- **Directions for this task**: From the text on the 2009 California Supreme Court habeas petition, list every item that the sentence beginning "Nor did Petitioner's California Supreme Court habeas petition contain" says was missing from the petition.

- **Reading text**:
It is quite evident that portions of Petitioner's 2009 California Supreme Court habeas petition were not pled "with as much particularity as is practicable." It is also evident that Petitioner's 2009 California Supreme Court petition did not contain any contention that allegedly missing documentation would have shown that Petitioner's 1987 conviction was not a conviction for robbery, but allegedly a conviction for grand theft. The California Supreme Court petition did not allege that there assertedly was no proof of force or fear in the 1987 case, that Petitioner purportedly had no weapon, or that Petitioner allegedly was mauled by police dogs after the event. The California Supreme Court petition also did not allege that Petitioner purportedly was place twice in jeopardy.

Nor did Petitioner's California Supreme Court habeas petition contain a Brady claim, a claim of ineffective assistance of appellate counsel, or any allegation that the prosecution purportedly breached the 1987 plea agreement, as alleged in Petitioner's Traverse.

- **Data for review**:
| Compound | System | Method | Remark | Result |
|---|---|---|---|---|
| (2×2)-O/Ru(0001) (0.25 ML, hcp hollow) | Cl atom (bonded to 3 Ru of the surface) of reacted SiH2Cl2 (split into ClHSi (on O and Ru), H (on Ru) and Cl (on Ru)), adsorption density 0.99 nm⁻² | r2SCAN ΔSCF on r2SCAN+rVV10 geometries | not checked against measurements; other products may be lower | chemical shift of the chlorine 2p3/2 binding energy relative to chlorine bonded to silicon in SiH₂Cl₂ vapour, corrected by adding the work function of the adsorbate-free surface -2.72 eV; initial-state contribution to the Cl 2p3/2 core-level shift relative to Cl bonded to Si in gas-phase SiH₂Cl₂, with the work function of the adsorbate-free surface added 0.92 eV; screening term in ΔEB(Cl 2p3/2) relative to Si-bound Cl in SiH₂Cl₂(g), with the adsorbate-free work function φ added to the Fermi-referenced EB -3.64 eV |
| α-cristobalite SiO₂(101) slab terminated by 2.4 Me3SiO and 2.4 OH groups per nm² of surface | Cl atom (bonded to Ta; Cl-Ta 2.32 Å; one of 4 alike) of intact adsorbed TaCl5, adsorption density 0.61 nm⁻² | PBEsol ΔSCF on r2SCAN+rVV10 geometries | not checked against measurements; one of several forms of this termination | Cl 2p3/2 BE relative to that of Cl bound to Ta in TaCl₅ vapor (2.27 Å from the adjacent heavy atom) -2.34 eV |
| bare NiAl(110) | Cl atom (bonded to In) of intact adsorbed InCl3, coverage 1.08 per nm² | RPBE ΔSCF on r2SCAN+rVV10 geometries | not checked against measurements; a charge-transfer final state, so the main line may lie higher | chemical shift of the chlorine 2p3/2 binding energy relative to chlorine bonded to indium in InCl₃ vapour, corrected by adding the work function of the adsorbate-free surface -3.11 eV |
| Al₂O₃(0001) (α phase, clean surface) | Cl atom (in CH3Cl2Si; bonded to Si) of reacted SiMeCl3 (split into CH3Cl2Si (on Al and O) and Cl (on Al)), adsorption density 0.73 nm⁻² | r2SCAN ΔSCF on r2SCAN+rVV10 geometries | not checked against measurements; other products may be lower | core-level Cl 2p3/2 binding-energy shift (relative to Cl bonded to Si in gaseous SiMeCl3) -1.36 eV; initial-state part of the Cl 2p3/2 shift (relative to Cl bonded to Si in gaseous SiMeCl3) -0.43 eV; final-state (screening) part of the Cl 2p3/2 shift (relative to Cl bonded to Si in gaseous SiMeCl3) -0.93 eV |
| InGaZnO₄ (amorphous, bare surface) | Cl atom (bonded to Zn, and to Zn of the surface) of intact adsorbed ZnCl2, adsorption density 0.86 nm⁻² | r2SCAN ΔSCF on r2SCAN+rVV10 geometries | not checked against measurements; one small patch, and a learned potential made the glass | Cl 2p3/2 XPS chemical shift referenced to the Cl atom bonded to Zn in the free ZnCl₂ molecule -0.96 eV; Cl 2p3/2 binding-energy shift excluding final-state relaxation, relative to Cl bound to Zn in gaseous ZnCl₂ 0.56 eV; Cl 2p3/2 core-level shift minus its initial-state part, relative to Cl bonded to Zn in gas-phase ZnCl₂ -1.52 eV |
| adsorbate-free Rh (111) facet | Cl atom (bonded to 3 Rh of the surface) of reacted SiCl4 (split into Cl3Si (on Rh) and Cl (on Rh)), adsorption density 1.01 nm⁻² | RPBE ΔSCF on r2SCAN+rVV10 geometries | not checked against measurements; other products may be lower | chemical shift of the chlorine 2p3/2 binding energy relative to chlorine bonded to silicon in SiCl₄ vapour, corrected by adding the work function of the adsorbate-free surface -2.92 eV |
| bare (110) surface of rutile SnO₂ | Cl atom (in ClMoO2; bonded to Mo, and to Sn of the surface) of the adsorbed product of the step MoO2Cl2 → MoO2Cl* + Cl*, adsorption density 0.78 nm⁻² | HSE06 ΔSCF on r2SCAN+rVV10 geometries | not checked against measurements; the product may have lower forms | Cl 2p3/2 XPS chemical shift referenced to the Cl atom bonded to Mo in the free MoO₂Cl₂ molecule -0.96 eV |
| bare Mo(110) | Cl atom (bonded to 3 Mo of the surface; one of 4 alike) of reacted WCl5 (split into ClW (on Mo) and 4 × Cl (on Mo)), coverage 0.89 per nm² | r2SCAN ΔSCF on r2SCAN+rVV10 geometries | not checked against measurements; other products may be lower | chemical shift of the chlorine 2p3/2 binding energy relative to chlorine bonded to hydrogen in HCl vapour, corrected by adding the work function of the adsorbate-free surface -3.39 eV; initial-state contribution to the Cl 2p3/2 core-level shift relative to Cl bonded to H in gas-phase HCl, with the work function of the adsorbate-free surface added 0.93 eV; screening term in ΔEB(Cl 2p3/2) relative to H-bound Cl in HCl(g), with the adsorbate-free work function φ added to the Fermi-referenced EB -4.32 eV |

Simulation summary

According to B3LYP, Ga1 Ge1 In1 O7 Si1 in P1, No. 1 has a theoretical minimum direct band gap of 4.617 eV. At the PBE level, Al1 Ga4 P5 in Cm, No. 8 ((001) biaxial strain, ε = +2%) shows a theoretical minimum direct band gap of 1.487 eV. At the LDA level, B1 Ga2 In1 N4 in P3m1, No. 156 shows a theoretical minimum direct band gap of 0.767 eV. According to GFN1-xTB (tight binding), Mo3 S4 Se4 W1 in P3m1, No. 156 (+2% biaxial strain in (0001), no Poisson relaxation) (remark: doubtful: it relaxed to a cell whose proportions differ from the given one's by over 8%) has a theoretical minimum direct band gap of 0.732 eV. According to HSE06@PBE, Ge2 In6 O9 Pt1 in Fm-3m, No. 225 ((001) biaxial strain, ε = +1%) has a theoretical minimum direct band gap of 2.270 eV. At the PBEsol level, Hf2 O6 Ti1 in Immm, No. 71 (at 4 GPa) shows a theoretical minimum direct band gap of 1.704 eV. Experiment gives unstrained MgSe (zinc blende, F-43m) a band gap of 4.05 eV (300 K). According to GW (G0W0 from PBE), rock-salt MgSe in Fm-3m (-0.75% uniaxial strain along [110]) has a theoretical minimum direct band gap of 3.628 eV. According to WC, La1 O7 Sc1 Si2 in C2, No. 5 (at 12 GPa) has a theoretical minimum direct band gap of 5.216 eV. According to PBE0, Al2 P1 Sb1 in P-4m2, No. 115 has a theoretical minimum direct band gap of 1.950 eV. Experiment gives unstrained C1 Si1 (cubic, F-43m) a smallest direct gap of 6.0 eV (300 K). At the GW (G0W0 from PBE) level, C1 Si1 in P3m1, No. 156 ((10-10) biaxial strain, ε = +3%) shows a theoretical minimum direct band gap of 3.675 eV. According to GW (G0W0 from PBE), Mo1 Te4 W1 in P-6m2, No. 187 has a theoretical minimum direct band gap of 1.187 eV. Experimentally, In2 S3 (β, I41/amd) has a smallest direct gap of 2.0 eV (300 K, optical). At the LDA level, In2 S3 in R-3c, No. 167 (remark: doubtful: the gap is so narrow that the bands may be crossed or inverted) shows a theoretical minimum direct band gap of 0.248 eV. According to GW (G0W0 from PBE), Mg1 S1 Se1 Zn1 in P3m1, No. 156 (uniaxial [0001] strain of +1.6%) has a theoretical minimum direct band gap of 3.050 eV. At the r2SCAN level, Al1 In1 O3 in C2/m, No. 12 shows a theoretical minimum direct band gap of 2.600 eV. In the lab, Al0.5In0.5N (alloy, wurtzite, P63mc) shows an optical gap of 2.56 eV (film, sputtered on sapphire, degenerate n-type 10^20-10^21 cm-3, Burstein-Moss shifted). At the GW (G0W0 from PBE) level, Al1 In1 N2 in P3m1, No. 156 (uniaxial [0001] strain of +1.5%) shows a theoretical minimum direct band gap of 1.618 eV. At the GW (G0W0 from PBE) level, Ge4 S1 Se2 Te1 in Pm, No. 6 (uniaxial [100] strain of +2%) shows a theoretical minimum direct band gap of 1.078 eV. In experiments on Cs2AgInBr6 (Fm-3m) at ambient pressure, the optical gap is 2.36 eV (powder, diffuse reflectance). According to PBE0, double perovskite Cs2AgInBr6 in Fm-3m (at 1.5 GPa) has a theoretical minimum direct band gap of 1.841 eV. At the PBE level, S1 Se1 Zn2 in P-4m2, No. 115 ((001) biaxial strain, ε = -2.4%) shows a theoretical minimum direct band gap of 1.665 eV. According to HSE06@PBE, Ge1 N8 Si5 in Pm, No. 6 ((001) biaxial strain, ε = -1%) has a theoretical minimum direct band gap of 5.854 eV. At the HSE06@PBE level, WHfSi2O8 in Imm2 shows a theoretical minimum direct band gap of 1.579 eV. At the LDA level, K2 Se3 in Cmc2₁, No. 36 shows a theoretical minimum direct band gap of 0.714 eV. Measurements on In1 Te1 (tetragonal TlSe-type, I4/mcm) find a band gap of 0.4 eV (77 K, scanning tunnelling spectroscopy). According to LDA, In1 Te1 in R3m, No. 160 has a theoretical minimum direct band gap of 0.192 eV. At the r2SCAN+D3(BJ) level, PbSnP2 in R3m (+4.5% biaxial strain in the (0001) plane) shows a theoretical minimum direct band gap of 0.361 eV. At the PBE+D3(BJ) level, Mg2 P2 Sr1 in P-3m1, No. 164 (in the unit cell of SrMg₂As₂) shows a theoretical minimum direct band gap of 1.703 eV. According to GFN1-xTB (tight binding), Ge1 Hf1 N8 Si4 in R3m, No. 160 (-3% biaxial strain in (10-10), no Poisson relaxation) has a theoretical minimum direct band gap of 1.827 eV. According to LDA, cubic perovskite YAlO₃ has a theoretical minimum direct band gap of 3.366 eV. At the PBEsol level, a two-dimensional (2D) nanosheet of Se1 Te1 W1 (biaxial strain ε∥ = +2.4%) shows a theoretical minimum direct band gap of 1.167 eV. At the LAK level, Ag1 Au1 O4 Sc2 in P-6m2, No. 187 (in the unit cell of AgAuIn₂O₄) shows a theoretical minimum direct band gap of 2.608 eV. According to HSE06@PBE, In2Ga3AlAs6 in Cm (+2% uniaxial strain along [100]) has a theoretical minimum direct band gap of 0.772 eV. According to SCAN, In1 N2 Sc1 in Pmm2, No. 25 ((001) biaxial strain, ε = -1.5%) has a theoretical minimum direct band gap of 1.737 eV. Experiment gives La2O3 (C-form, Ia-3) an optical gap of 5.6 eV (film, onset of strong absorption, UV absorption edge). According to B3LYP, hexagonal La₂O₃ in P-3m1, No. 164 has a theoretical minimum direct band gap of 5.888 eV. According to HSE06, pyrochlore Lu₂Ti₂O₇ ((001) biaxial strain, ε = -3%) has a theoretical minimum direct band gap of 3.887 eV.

- **Answer to this problem**:
- a Brady claim
- a claim of ineffective assistance of appellate counsel
- any allegation that the prosecution purportedly breached the 1987 plea agreement